The casting may seem odd with the decidedly American Harvey Keitel and Keith Carradine in the roles of two French men. Of course if they were two British actors, Michael York and Olivier Reed were apparently director Ridley Scott's first choice, no one would bat an eye even though that's hardly being French either. The casting though I think only seems odd before you actually watch the film and see how their performances actually work in context to the film. Anyway neither man puts on a French or even English accent in the film. They do both adjust their accents though which is a good thing since Keitel's natural accent is particularly strong. Keitel doesn't cover up his accent though but rather all he does is ease back on it, as does Carradine. Keitel just sorta takes away the sharper edges of his usual accent and actually is quite effective in overcoming his apparent miscasting.
Carradine's performance acts as a great counterpoint to Keitel's as he shows d'Hubert to be in many ways the opposite of Feraud, although they both believe fervently in their own personal sense of honor. Carradine makes himself kinda the straight man, and easily the more sympathetic of the two as he portrays d'Hubert as an easygoing guy who's rather charming a low key sort of way. Their initial face off when d'Hubert gives the message to him is quite memorable. Keitel's terrific in the basically foolish passion he portrays in Feraud as he demands a battle to the death immediately over the insult d'Hubert gave him, even though d'Hubert was only doing his job. Carradine does quite well by merely portraying d'Hubert's reaction as what any sensible man's reaction would be. Carradine's disbelief is perfect in basically setting up how d'Hubert whole association with Feraud is one of obnoxious obligation.
Keitel and Carradine were perhaps perfectly cast actually since the way they handle this feud works so well in context to the film. There is a certain comedic bent about their performances that never makes the proceedings seem stuffy in the least, as they might have with less interesting actors. I love how Keitel does not really portray Feraud as really even hating d'Hubert in anyway. In his scenes he has not really a death stare toward d'Hubert at any time but rather something much stranger. It never feels unnatural though as Keitel shows this almost insane, yet he is so proper about it in his gentlemanly way, devotion in Feraud to his code of honor. It is in this code where Feraud wants to apparently kill d'Hubert not for hate of d'Hubert as a man, but hate directly at the slight insult that d'Hubert once gave him. Keitel makes this drive in Feraud a force of nature and something that always seems perfectly sane for a man like Feraud.
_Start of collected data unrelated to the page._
Computed values

HSE06 predicts that copper at the silicon position (Cu_Si) in α-quartz silicon dioxide (charge +1, spin 2, about C2 symmetry, nucleus: O with 2 Si at 1.59 to 1.63 Å, 4.22 Å from the atom with the most spin, mean of 2 alike) (remark: a lower, rearranged state exists) has a local p-channel spin population (PAW-sphere projection) of 0.035 electrons.

HSE06 predicts that nitrogen at the oxygen position neighboring interstitial hydrogen (N_O–H_i) in zircon-type hafnium orthosilicate (charge +1, spin 1/2, about C1 symmetry, nucleus: O with 1 Si at 1.63 Å and 2 Hf at 2.14 to 2.30 Å, 2.5 Å from the atom with the most spin) (remark: this charge is never the stable one) has a local p-channel spin population (PAW-sphere projection) of 0.075 electrons.

HSE06 predicts that tungsten at the gallium position (W_Ga) in β-gallia (No. 12) (charge +2, spin 1/2, on the Ga site with 6 O at a mean 2.00 Å, about Cs symmetry, nucleus: O with 1 W at 1.91 Å and 2 Ga at 1.93 Å, 1.91 Å from the atom with the most spin) has a local p-channel spin population (PAW-sphere projection) of -0.014 electrons.

HSE06 gives interstitial Fe in monoclinic HfO2 (P21/c) (charge 0, spin 1, about C1 symmetry, nucleus: O with 1 Fe at 2.04 Å and 4 Hf at 2.16 to 2.32 Å, 2.04 Å from the atom with the most spin) a local p-channel spin population (PAW-sphere projection) of 0.007 electrons.

HSE06 predicts that a nitrogen vacancy defect neighboring interstitial hydrogen (Vac_N–H_i) in beta-silicon nitride (charge -3, spin 1/2, on the N site with 3 Si at a mean 1.74 Å, about Cs symmetry, nucleus: N with 3 Si at 1.68 to 2.06 Å, 2.06 Å from the atom with the most spin) has a local p-channel spin population (PAW-sphere projection) of 0.026 electrons.

HSE06 gives Al on Ga's site next to a vacancy of Ga in wurtzite GaN (P63mc) (charge -1, spin 1, about C1 symmetry, nucleus: N with 3 Ga at 1.86 to 1.87 Å, 3.47 Å from the atom with the most spin) a local p-channel spin population (PAW-sphere projection) of 0.051 electrons.

HSE06 gives Ge on Al's site next to interstitial H in α-Al2O3 (R-3c) (charge +1, spin 1/2, about C1 symmetry, nucleus: O with 3 Al at 1.85 to 1.96 Å and 1 Ge at 2.14 Å, 2.14 Å from the atom with the most spin) (remark: this charge is never the stable one) a local p-channel spin population (PAW-sphere projection) of 0.065 electrons.

HSE06 gives Co on Ga's site in InGaZnO4 (P2/m) (Ga and Zn ordered in rows, charge 0, spin 2, about Cs symmetry, nucleus: O with 1 Co at 1.87 Å, 1 Ga at 1.89 Å and 1 Zn at 2.01 Å, 1.87 Å from the atom with the most spin, mean of 2 alike) a local p-channel spin population (PAW-sphere projection) of 0.156 electrons.

HSE06 gives a nitrogen vacancy defect (Vac_N) in hexagonal boron nitride (at the measured lattice, charge 0, spin 1/2, about Cs symmetry, nucleus: N with 3 B at 1.43 to 1.46 Å, 3.78 Å from the atom with the most spin, mean of 2 alike) a local p-channel spin population (PAW-sphere projection) of 0.004 electrons.

HSE06 gives an oxygen antisite on the nitrogen site neighboring interstitial hydrogen (O_N–H_i) in disilicon dinitride oxide (No. 36) (charge +1, spin 1/2, about C1 symmetry, nucleus: N with 3 Si at 1.72 to 1.73 Å, 2.52 Å from the atom with the most spin) (remark: this charge is never the stable one) a local p-channel spin population (PAW-sphere projection) of 0.023 electrons.

HSE06 gives aluminum at the zirconium position (Al_Zr) in m-zirconium oxide (charge +1, spin 1, about C1 symmetry, nucleus: O with 3 Zr at 2.05 to 2.17 Å, 4.71 Å from the atom with the most spin) (remark: a lower, rearranged state exists) a local p-channel spin population (PAW-sphere projection) of 0.058 electrons.

HSE06 gives nitrogen at the oxygen position (N_O) in cassiterite (stannic oxide) (charge +3, spin 1, about C1 symmetry, nucleus: O with 3 Sn at 2.06 to 2.15 Å, 2.7 Å from the atom with the most spin) (remark: this charge is never the stable one) a local p-channel spin population (PAW-sphere projection) of 0.044 electrons.

HSE06 predicts that lithium at the zinc position neighboring a zinc vacancy defect (Li_Zn–Vac_Zn) in wurtzite zinc(II) oxide (No. 186) (charge -2, spin 1/2, about C1 symmetry, nucleus: O with 4 Zn at 1.97 to 1.99 Å, 3.01 Å from the atom with the most spin) has a local p-channel spin population (PAW-sphere projection) of 0.018 electrons.

HSE06 predicts that interstitial O next to interstitial O in 4H-SiC (P63mc) (4H polytype, charge -1, spin 1/2, about C1 symmetry, nucleus: O with 3 Si at 1.75 to 1.91 Å, part of the defect, 2.1 Å from the atom with the most spin) (remark: this charge is never the stable one) has a local p-channel spin population (PAW-sphere projection) of 0.259 electrons.

HSE06 gives lanthanum at the hafnium position (La_Hf) in ordered Hf0.5Zr0.5O2 (No. 7) (polar orthorhombic phase, Hf and Zr in alternate (001) planes, charge +2, spin 3/2, about C1 symmetry, nucleus: O with 2 Zr at 2.09 to 2.34 Å, 1 Hf at 2.20 Å and 1 O at 2.25 Å, 2.78 Å from the atom with the most spin) (remark: a lower, rearranged state exists; the defect's images may have set the spin's place) a local p-channel spin population (PAW-sphere projection) of 0.440 electrons.

HSE06 gives the nitrogen self-interstitial (N_i) in wurtzite aluminum nitride (No. 186) (charge 0, spin 1/2, about Cs symmetry, nucleus: N with 1 N at 1.36 Å and 3 Al at 1.84 to 2.23 Å, part of the defect, 1.36 Å from the atom with the most spin) a local p-channel spin population (PAW-sphere projection) of 0.157 electrons.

Carradine on the other hand is equally good by portraying d'Hubert reactions to every duel in a far more normal fashion. He does also bring a passion in terms of the idea of honor, but Carradine makes it less vicious so to speak. Carradine is very good in portraying such a quietly growing desperation d'Hubert as he has to keep fighting Feraud despite trying his best to avoid him using various loopholes in the dueling guide such as not being able to fight in times of war or when the men aren't the same military rank. Carradine is very good by just playing it close to the chest and giving a pretty moving portrayal of a man forced by circumstance to keep risking his life. It isn't in big speeches where d'Hubert expresses this but rather just simple reactions. Carradine makes the most of these by just showing the honest fears of a man who has to fight to a possible death simply because he was the guy who had to deliver a message one day.
Both actors are fantastic in the actual dueling scenes. It is rather amazing just how good they are because they do more than you would expect in the scenes. On one end physically they are both incredibly believable in just displaying the physicality of each fight. Their middle fight of endurance is particularly good as both men show their characters are at complete exhaustion. The two are so good in giving tension to the fight in portraying such genuine reactions in the two with Carradine bringing a little more obvious concern and Keitel more ferociousness. What I love best perhaps though is that they do manage a certain lightheartedness within the tension. They both are so careful never to compromise the severity of the duels though. They are entertaining though by carrying themselves always with the reserve of a proper gentleman and soldier even though their lives are on the line.
Each actor realizes their character so well to make the ending rather remarkable. Carradine makes d'Hubert someone we can naturally root for and makes the happy ending feel completely appropriate. Keitel is equally good by never allowing Feraud to seem to be even a villain. It is rather his pride and duty which Keitel creates such a strong sense of in his character. This allows for his character's ending to be surprisingly moving as he shows a man basically looking into the void as he know is a man whose lost his purpose in life. Unlike Ryan O'Neal in Barry Lyndon, who also played a duelist, by the way here's two more guys who would've been better in that role, they completely overcome the fact that they seem miscast on paper. The main way they do this is by just giving a damn good performance. They make the duels more than just a series of physical clashes, but as well a consistently fascinating clash of personalities.